I have no idea what this format would actually look like. I presume it would be something akin to just little hash tags or some customizable marginalia to identify whenever a text object has an ID. Then there would be some kind of barrier that says “all that metadata goes here now,” and maybe some way for the metadata to be colocated near the paragraphs specifically. You would then want a suite of tools to normalize and correct such things to keep it in line. People like to edit stuff without correcting it elsewhere–tools can go “ah, this footnote was actually orphaned, would you like to delete it also?” It’s also possible to generate a JSON document of such changes to feed off to other programs.

I think you would be running in to the issues that KDL and NestedText are already “documents,” and we’re really just describing a document where the “nodes” are slapped on after the fact instead of following a rigid stricture.
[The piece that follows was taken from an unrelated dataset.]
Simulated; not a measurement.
{"title": "Selective deposition: HfCl₄ [hafnium tetrachloride] on a layer of the inhibitor Si(nBu)(OH)₃ [butyltrihydroxysilane] on amorphous SiO₂ with 4.1 OH per nm²", "layer": {"each_molecule_binds_by": "Si(nBu)(OH)₃ + H* → SiC₄H₁₁O₂* + H₂O", "molecules_in_the_full_cell": 4, "molecules_per_nm2": 2.8, "note": "The layer is taken as given here, whether or not it would form and last at a process's temperature."}, "notation": "A star marks what is bound to the surface, and an inhibitor's group is written as its formula in square brackets.", "series": [{"series": "Selective deposition: HfCl₄ [hafnium tetrachloride] on a layer of Si(nBu)(OH)₃ [butyltrihydroxysilane] on each surface", "what_changes": "the surface"}, {"series": "Selective deposition: each precursor on a layer of Si(nBu)(OH)₃ [butyltrihydroxysilane] on amorphous SiO₂ with 4.1 OH per nm²", "what_changes": "the precursor"}, {"series": "Selective deposition: HfCl₄ [hafnium tetrachloride] on a layer of each inhibitor on amorphous SiO₂ with 4.1 OH per nm²", "what_changes": "the inhibitor"}], "method": {"slab": "The slab was cut from a glass that the learned potential PET-MAD-S 1.6 quenched from the melt, and that r²SCAN+rVV10 relaxed to zero stress. Its lower part is held, and the cut bonds there are capped with H or OH. That potential chose which silanols to condense, and annealed the top, and r²SCAN+rVV10 then chose among several forms. Learned potentials proposed the layer's packing. For this record DFT relaxed all but the 34 held atoms of the slab's 169 (Si₃₃C₁₆H₅₂O₆₈), in a periodic cell of 12.05 by 12.04 Å at 91° (1.45 nm²) that is 30 Å high. Those atoms and that height are the full layer's.", "dft": "Plane-wave PAW DFT, with a cutoff of 540 eV (around which the plane waves fade out), the Γ point alone, Gaussian smearing of 0.01 eV and a dipole correction. Each gas is one molecule in a box, at the same cutoff. Structures were converged on r²SCAN+rVV10's own forces, to 0.05 eV/Å, or at worst 0.1, unless a doubt says otherwise, by our optimiser, in which a learned potential only chooses the next point. Each energy is then a single point with a search for lower electronic states, magnetic ones included. The values in HSE06-D3(BJ), optB88-vdW, rev-vdW-DF2 and ωB97M-V are such single points on r²SCAN+rVV10's structures, and not those methods' own minima or saddles.", "search": "The structures were proposed by the potential PET-MAD (PET-MAD-S 1.6, learned from r²SCAN without spin), with D3(BJ) added. For binding, the whole precursor was dropped on the layer from up to 32 starts, and the lowest were briefly annealed with the layer. A reaction's own start counts as bound too, unless the potential's way in to it has a hump that would hinder it. A lower start behind such a hump is noted,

We’d be processing things kind of like Djot (where certain text forms block objects which are identified first) or Funnelweb (where text is woven with a specific control character) and have to specifically design around the notion that the document is going to be edited in Notepad. Still, it’s a gap, and I’m not aware of anyone having solved it.

Engelbert designed a hypertext outliner as a kind of original internet system. This was called NLS/Augment and there’s old videos of it from the early days of color video. ↩︎
It always goes up by one when incremented. It never goes down. ↩︎
Serials were popular at the time but I would probably use something else these days. Snowflakes, NanoIDs, CUIDs, and so on, if only because it bothers my OCD. ↩︎